While Hooft was not surprised, Johnson’s retirement was still a shocking development for the rest of the MMA world. “Rumble” was — and still is — widely considered to be one of the most talented and fearsome light heavyweights in the world. His second stint under the UFC umbrella included five vicious knockout victories over many of the most respected names in the division, including Alexander Gustafsson, Ryan Bader, Jimi Manuwa, and Glover Teixeira.

But Johnson nonetheless decided to hang up the gloves by retiring inside the Octagon at UFC 210, and Hooft admitted that even he didn’t see the moment coming.

“Right after the fight, I was on the cage and he came to me and said, ‘I f*cked up,’ something, and I said, ‘come on, man, I know it’s hard but get up, it’s already done.’ It’s what a coach says after a loss,” Hooft said. “You cannot just, at that moment, talk about stuff. I was at the cage and said, ‘keep your head up, come on, let’s go.’ Then I stepped off and it was very busy in the cage, so I walked back to put another shirt on.

“When I was in the back, I heard that he was saying that he was retiring and looking for me and looking for other people, and I was like, ‘oh sh*t.’ I was on my way back, then I saw him at the curtain (to go back onto the arena floor). ... He cried with me and he talked to me and everything, then it really [sunk in]. But I’m not surprised, because again, we talked about it. I’ve already (had) six years with Anthony. I’ve known him for so long, and these last couple of months have been difficult for all of us with all of the stuff that happened (with the Blackzilians). It was a crazy time.

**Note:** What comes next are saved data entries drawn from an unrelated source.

crystal	space group	system	theory	remark	result
Y$_3$Ir	P$\bar{3}$1m, no. 162	-	ML-DFT (r2SCAN)	-	Drude plasma frequency 2.16 eV
ordered MgBr$_{0.5}$Cl$_{1.5}$	R$\bar{3}$m, no. 166	Tb dopant on a Mg site	ML-r2SCAN+rVV10 with HSE06 band edges	further charges may be stable; 4f levels left out	charge-state transition level (0/-) referenced to the VBM 6.29 eV
Ta$_5$Nb$_4$W	P4/mmm, no. 123	-	ML-DFT (r2SCAN)	-	predicted bandgap energy 0.00 eV
amorphous Si66Sc34 oxide	-	-	ML-r2SCAN+rVV10	a learned potential made the glass	tensile modulus 77 GPa
Ti$_2$Au$_2$N	R$\bar{3}$m, no. 166	-	ML-r2SCAN, quasi-harmonic to first order	-	mean linear thermal expansion coefficient at 300 K from r2SCAN 11.6 ppm/°C
Ge/Al$_{0.75}$Ga$_{0.25}$As$_{0.5625}$Sb$_{0.4375}$ interface, (001) orientation, at the in-plane lattice constant of InP	-	-	ML-HSE06 + spin-orbit coupling	this method failed a lab check	valence band offset (Ge relative to Al$_{0.75}$Ga$_{0.25}$As$_{0.5625}$Sb$_{0.4375}$) 0.70 eV
AgTiWO6	C2/c	(110) surface, from the bulk band edges	ML-DFT (r2SCAN)	-	ionisation energy 7.03 eV
MgScInF$_6$	P312, no. 149	-	ML-DFT (r2SCAN)	without LO-TO splitting	highest Γ-point phonon frequency 507 cm⁻¹
Na$_3$LiPdPtSe$_4$	Pmn2$_1$, no. 31	-	ML-r2SCAN+rVV10	-	heat of formation -0.90 eV atom⁻¹
crystalline Ir3Zn on amorphous Al2O3 with 2 O/nm² between them	-	-	ML-DFT (r2SCAN)	a learned potential made the glass; this method failed a lab check	effective gate work function φ$_m$,eff 5.39 eV
Rb2Mo2O7	P-1	(-111) surface	ML-DFT (PBEsol)	-	surface formation energy 0.17 J/m2
Rh	Fm-3m	dilute Bi solute	ML-DFT (r2SCAN)	-	solution energy relative to the elemental solute 0.99 eV
KMg$_2$AlTe$_4$	I$\bar{4}$2m, no. 121	-	ML-r2SCAN+rVV10	without LO-TO splitting	highest Γ-point phonon frequency 330 cm⁻¹
Fe$_3$NbSn$_2$	P6/mmm, no. 191	(0001) facet	ML-DFT (r2SCAN)	-	workfunction 4.72 eV
Ti2Ga on SiGe(001)	-	-	ML-r2SCAN with HSE06 band edges	this method failed a lab check	barrier height Φ$_{Bn}$ 0.51 eV
ZrCrAs	Pnma	-	ML-DFT (r2SCAN)	-	Drude plasma frequency 1.49 eV
Mn$_2$PN$_3$	Cmc2$_1$, no. 36	-	ML-DFT (r2SCAN)	-	shear modulus of elasticity 66 GPa
Hf$_{0.5}$Zr$_{0.5}$O$_{1.45}$N$_{0.36}$ on top of monolayer WSe$_2$	-	-	ML-r2SCAN with hybrid band edges	a learned potential made the glass; this method failed a lab check	conduction band offset (Hf$_{0.5}$Zr$_{0.5}$O$_{1.45}$N$_{0.36}$ relative to WSe$_2$) 1.07 eV
HfNiCuZn	F$\bar{4}$3m, no. 216	-	ML-DFT (r2SCAN)	-	shear modulus of elasticity 40.6 GPa
NaNb3Te4O16	P21	(10-2) surface, from the bulk band edges	ML-hybrid DFT (HSE06)	-	ionisation energy 7.81 eV
glassy (La$_2$O$_3$)$_{0.46}$(ZnO)$_{0.54}$	-	-	ML-r2SCAN+rVV10	a learned potential made the glass	density (d) 6.10 g/cm3
Ta$_2$C(0001) (P$\bar{3}$m1) on Fe(110) (Im$\bar{3}$m)	-	-	ML-r2SCAN+rVV10	this method failed a lab check	work of interfacial separation 5.60 J/m2
LaZn on amorphous HfO2	-	-	ML-DFT (r2SCAN)	a learned potential made the glass; this method failed a lab check	effective gate work function φ$_m$,eff 3.32 eV
Ta$_5$B$_6$/SiGe(001) interface	-	-	ML-DFT (r2SCAN)	-	interface energy 1.70 J/m2
ZrSiTe/monolayer ZrSe$_2$	-	-	ML-r2SCAN+rVV10	-	unrelaxed W$_{sep}$ 0.27 J/m2
K$_2$OsCdH$_6$	P$\bar{3}$m1, no. 164	-	ML-DFT (r2SCAN)	-	bulk modulus 23.4 GPa
PaTaN$_2$	P4/mmm, no. 123	-	ML-DFT (r2SCAN)	-	heat of formation -1.49 eV atom⁻¹
GaAsSb (25% Sb)/AlAs interface, (001) orientation, at the in-plane lattice constant of Al$_{0.125}$Ga$_{0.875}$As	-	-	ML-HSE06 + spin-orbit coupling	this method failed a lab check	valence band offset (GaAs$_{0.75}$Sb$_{0.25}$ relative to AlAs) 1.00 eV
RbNa$_2$BiBr$_6$	R3, no. 146	-	ML-r2SCAN+rVV10	-	hole mass 10.2 m₀
La$_2$HfTe$_5$	Pa$\bar{3}$, no. 205	(110) facet, from the bulk band edges	ML-DFT (r2SCAN)	-	ionisation energy 4.84 eV
Lu$_2$Rh$_4$C$_6$O$_{21}$	Pc, no. 7	-	ML-hybrid DFT (HSE06)	-	predicted bandgap energy 2.99 eV
Mg$_3$Mo gate on ZrO$_2$	-	-	ML-DFT (r2SCAN)	a learned potential made the glass	rigid work of separation 2.02 J/m2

“We’re getting better now, and we were just hoping that it was the next thing for us, beginning six years ago and ending with the title. It was just hard. He was very disappointed. I was very disappointed, of course. So it was strange for me to hear that he did it there, but that was his moment, Anthony’s moment, so he did it when he thought it was good and I think we all need to respect that. I respect it. And I had my moment with him alone, and I think that’s very important.”

Hooft said he has since seen heavy criticism lobbed at both himself for not being there when Johnson called for him post-fight, and also at “Rumble” for the curious way Johnson approached his UFC 210 rematch by choosing to wrestle with Cormier. And while Hooft called all of the chatter “bullsh*t,” he shrugged it off as best he could.

“I got a lot of bad sh*t over me and everything. You know how it goes with social media,” Hooft said. “When everything is good, everything is good. Like, I’m leaving my fighter? I’ve never left anybody, especially me and AJ. We’re very good together.

“People just start spreading out stupid stuff, like him quitting the fight and just throwing the fight. All kinds of stuff. And it’s all bullsh*t that has nothing to do with our sport. So I just feel bummed because I wanted to end this one with the title, and Anthony has all the qualities to do it, but he didn’t do it.”